## REQUIREMENT:
A single number is the answer here: the count of lines in the data below that include the word "against".

## Collected data:

☆ ☆ ☆ ☆

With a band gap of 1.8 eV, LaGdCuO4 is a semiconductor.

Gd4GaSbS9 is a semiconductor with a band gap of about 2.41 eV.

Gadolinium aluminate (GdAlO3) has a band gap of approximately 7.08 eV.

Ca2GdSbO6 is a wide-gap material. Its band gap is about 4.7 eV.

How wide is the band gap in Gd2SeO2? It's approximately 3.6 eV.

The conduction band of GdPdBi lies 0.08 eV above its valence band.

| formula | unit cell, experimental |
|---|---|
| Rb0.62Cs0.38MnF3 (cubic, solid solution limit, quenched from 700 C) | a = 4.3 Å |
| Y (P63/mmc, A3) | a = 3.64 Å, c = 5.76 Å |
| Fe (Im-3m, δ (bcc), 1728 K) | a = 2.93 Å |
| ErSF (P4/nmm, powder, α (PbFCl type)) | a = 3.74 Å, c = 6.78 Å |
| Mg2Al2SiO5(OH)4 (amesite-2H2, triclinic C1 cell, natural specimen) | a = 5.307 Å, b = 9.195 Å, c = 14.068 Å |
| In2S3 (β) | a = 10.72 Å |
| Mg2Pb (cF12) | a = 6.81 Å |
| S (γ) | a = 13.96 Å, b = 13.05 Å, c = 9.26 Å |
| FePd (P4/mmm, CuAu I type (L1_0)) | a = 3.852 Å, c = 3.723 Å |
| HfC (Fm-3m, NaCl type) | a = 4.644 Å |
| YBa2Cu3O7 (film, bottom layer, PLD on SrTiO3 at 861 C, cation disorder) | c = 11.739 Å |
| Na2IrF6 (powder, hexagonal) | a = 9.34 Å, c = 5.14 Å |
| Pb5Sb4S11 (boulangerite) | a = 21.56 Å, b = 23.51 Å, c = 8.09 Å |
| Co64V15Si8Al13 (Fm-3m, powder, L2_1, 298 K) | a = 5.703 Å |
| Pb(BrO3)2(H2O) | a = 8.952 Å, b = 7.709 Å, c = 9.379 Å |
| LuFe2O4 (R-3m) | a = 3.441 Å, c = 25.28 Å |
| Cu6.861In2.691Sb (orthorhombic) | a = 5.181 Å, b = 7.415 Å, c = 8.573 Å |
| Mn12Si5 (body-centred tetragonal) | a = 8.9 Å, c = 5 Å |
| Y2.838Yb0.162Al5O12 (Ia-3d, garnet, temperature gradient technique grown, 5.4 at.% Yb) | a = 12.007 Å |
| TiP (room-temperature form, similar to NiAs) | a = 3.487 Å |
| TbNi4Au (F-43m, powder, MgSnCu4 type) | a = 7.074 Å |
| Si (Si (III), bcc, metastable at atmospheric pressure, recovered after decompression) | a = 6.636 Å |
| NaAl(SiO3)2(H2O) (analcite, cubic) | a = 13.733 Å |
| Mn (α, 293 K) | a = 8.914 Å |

☆ ☆ ☆ ☆

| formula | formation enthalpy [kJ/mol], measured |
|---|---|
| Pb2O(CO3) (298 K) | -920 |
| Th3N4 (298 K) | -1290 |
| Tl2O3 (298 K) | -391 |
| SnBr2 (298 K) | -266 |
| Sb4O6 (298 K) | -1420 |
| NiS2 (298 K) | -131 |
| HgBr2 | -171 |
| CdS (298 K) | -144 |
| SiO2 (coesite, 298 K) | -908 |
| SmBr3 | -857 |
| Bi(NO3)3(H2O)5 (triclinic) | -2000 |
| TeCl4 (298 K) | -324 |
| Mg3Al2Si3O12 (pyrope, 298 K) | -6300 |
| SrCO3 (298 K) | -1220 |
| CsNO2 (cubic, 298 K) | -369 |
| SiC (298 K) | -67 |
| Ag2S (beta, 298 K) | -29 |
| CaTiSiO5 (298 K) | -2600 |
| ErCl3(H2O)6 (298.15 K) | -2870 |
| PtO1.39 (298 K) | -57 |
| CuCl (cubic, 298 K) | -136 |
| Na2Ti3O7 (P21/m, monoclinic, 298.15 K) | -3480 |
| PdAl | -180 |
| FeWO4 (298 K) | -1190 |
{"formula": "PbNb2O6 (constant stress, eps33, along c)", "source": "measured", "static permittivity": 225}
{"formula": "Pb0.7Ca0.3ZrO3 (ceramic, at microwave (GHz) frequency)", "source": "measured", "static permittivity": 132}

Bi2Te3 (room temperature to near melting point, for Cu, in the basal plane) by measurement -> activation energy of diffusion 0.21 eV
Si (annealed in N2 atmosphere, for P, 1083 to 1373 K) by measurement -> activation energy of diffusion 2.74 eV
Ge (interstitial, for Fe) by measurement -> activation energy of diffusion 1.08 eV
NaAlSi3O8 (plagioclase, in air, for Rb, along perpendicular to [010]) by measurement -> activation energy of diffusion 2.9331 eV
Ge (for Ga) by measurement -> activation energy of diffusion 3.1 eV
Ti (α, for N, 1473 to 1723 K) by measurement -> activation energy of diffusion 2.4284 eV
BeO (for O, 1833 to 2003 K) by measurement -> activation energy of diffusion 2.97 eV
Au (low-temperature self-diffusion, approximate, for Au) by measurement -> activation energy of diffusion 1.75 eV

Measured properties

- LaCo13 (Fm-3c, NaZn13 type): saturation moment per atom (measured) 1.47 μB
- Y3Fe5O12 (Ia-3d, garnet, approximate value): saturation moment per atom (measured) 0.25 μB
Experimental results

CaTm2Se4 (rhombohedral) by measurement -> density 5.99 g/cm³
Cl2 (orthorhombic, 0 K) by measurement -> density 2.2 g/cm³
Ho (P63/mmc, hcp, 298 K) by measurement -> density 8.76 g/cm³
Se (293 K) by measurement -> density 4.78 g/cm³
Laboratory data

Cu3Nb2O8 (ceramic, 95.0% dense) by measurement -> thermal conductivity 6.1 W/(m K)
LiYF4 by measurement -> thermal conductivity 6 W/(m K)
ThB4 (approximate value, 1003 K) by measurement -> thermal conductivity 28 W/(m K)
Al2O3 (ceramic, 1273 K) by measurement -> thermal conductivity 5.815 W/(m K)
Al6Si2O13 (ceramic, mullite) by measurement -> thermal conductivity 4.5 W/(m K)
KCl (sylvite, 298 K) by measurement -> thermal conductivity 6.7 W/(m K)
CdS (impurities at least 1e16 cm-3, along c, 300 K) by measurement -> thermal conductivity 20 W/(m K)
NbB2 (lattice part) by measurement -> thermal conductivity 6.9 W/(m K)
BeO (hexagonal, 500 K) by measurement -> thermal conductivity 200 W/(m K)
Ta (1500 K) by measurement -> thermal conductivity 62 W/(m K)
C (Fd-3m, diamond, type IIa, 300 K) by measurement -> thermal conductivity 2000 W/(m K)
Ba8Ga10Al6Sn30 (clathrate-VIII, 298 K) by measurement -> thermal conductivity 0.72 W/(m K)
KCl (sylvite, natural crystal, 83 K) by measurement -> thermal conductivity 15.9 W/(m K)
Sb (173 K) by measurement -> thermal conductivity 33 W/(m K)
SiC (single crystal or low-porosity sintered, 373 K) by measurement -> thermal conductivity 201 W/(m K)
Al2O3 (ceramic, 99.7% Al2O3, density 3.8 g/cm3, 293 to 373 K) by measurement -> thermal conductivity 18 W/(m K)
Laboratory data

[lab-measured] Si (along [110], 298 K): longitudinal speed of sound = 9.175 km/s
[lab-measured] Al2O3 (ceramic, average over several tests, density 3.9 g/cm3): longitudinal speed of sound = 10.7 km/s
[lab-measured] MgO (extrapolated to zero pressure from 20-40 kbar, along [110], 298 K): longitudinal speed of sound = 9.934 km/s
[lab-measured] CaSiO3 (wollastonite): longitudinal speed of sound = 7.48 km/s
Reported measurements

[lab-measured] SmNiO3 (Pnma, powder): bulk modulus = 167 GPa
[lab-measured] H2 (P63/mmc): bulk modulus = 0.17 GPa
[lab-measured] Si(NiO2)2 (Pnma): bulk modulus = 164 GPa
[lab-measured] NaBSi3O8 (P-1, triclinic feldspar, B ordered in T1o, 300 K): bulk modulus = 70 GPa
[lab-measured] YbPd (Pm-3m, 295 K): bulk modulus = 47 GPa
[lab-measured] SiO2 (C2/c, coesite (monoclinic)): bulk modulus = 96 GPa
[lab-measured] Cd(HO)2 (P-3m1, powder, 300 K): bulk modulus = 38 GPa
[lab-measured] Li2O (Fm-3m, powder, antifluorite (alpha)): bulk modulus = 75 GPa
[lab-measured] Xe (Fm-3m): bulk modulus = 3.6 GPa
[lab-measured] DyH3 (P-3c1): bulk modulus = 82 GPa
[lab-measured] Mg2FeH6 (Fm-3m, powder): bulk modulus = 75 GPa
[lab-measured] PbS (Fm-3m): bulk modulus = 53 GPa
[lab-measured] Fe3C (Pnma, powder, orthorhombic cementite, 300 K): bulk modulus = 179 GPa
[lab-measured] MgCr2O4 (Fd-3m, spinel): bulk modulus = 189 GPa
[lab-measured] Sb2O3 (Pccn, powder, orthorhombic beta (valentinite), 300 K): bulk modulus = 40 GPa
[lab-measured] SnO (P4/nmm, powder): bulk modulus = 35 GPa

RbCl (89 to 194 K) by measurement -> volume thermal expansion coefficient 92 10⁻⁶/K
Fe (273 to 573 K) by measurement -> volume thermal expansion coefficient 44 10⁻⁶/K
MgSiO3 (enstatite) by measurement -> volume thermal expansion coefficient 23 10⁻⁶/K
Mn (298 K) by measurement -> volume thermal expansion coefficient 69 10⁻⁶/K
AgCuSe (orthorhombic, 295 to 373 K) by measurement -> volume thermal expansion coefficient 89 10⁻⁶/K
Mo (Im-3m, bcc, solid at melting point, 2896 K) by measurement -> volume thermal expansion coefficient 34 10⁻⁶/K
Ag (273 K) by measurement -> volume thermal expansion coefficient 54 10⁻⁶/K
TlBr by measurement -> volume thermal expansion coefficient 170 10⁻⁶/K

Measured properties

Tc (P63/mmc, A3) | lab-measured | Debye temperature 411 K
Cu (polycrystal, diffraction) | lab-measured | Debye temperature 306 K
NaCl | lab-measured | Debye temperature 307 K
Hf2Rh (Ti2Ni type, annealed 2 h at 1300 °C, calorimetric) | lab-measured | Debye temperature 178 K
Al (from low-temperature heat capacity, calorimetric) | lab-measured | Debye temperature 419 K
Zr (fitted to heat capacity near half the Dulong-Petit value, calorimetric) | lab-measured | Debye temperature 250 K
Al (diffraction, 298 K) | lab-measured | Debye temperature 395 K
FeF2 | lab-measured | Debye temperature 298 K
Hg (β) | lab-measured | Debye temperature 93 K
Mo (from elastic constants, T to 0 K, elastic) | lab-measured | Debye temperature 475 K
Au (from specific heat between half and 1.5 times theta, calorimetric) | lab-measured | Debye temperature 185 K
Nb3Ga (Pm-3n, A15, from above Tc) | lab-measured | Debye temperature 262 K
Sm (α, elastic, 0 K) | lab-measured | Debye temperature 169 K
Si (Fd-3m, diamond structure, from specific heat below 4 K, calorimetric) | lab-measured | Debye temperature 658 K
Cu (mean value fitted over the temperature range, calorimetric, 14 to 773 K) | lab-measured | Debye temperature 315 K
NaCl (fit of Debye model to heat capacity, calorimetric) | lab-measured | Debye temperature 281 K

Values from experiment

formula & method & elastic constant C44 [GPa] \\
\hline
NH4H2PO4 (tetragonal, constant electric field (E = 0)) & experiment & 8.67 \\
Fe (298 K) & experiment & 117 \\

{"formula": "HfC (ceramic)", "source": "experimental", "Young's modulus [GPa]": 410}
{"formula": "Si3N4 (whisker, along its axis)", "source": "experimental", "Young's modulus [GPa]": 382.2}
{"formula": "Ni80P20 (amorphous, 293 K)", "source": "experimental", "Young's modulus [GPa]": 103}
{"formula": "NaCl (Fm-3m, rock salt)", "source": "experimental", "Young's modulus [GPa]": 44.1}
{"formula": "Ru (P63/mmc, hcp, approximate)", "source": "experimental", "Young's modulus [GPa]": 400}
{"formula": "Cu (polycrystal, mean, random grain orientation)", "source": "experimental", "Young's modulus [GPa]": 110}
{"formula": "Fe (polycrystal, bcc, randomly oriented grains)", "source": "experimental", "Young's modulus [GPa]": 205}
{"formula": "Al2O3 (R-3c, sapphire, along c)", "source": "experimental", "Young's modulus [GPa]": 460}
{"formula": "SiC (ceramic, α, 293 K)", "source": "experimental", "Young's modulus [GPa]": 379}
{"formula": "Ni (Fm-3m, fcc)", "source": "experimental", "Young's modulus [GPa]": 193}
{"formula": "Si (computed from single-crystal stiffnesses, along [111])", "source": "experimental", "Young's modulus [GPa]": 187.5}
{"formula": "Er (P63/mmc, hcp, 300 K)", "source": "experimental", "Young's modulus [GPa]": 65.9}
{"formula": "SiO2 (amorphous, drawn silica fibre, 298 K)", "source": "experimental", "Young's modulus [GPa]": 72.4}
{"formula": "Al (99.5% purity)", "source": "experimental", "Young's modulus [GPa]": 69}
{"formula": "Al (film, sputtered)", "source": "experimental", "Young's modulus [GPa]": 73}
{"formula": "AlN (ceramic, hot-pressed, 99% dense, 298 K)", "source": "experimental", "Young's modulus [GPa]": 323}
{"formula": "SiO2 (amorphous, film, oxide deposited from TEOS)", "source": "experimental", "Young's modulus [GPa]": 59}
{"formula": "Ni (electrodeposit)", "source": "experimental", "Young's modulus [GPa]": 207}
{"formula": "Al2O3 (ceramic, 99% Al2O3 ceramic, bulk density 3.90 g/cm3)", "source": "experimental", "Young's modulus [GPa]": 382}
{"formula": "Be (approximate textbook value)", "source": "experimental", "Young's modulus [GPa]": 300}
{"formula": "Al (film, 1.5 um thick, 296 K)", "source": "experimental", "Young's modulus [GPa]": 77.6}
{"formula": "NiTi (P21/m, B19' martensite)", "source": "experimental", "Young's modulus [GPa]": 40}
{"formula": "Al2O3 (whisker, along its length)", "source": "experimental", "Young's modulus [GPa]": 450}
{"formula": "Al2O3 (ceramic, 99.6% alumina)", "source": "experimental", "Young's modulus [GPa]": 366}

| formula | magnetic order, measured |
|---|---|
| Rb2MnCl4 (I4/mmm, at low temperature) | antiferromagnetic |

☆ ☆ ☆ ☆

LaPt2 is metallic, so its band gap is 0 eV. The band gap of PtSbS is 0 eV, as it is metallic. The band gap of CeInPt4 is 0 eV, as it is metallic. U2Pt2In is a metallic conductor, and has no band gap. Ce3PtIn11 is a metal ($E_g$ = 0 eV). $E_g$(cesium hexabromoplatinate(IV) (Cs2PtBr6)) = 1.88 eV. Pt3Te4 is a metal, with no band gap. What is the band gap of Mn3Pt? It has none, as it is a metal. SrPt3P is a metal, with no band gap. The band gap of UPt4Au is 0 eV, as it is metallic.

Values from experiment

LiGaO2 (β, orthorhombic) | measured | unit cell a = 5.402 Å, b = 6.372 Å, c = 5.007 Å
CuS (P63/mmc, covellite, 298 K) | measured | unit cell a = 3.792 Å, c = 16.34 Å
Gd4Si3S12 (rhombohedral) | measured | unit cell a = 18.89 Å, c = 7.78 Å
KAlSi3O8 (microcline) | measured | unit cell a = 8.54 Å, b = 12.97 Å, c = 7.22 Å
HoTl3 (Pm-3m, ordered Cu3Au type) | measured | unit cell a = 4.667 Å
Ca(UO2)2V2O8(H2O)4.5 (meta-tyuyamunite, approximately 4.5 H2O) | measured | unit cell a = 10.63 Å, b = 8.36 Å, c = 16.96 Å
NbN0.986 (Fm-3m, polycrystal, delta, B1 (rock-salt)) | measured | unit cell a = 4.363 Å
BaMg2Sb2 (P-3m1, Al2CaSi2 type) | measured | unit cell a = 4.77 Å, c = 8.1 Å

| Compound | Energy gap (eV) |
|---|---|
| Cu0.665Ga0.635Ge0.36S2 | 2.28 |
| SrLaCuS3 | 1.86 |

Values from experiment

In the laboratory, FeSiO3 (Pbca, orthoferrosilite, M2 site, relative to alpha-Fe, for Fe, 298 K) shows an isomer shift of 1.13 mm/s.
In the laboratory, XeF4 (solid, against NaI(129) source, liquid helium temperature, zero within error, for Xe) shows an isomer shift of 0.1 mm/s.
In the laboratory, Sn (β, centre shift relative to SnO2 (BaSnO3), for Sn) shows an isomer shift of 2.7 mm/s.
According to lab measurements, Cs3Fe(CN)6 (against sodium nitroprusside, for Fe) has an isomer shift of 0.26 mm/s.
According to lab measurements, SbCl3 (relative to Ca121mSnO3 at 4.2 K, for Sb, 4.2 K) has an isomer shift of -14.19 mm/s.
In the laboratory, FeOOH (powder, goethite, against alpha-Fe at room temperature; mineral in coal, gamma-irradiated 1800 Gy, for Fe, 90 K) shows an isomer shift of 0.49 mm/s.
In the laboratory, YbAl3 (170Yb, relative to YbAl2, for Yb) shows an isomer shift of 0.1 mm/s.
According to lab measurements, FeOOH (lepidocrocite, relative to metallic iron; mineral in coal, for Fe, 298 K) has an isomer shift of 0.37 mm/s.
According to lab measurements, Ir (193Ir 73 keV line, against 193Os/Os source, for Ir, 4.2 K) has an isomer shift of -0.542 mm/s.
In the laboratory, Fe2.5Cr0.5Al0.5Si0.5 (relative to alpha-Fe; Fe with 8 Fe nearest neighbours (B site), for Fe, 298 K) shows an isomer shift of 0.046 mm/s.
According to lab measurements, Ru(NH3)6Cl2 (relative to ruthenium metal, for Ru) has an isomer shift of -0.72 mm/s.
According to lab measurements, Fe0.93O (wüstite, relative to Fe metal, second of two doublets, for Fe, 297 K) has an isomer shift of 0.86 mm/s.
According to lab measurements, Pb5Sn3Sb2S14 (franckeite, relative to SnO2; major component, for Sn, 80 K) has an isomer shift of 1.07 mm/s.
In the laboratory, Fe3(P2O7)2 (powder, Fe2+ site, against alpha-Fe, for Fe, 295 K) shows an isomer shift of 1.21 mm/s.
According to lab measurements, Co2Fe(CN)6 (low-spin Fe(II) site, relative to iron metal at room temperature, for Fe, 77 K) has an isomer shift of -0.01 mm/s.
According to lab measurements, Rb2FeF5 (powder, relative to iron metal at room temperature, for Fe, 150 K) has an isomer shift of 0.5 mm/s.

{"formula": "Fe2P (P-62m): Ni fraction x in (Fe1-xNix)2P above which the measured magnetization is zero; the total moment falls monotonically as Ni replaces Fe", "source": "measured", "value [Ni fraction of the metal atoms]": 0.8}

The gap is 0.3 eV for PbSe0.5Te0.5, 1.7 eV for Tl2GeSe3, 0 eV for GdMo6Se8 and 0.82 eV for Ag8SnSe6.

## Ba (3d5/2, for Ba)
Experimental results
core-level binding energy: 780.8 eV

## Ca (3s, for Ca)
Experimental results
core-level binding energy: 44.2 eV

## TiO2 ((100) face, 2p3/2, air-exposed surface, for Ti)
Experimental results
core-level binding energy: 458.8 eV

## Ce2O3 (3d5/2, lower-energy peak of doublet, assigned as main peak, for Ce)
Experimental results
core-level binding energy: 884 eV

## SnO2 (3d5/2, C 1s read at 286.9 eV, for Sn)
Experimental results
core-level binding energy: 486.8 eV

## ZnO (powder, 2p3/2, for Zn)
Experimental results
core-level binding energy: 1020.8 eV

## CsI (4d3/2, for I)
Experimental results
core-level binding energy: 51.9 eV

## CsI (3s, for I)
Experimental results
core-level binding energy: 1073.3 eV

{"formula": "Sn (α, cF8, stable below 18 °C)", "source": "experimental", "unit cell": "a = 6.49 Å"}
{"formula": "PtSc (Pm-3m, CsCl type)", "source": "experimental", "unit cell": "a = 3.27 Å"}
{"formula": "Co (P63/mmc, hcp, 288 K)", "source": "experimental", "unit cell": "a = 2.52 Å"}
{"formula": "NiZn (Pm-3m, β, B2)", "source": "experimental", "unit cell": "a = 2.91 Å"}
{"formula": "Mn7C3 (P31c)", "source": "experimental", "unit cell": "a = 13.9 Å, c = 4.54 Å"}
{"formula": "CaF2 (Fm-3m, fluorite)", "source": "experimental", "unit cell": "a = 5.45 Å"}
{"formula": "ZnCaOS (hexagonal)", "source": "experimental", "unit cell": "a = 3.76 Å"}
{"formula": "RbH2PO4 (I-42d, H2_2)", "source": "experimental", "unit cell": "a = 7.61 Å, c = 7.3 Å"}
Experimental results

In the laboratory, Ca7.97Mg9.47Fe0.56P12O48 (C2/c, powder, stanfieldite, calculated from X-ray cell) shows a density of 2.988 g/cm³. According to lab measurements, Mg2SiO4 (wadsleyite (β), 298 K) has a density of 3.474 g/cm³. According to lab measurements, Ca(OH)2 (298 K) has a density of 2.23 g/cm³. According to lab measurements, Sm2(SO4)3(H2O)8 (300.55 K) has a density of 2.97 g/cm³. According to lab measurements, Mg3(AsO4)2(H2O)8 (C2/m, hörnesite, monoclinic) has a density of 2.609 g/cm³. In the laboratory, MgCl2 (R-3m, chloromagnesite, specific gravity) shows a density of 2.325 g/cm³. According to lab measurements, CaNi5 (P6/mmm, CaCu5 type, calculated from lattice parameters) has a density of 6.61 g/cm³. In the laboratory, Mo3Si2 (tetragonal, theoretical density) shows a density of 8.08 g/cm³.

☆ ☆ ☆ ☆

## WRITTEN ANSWER:
5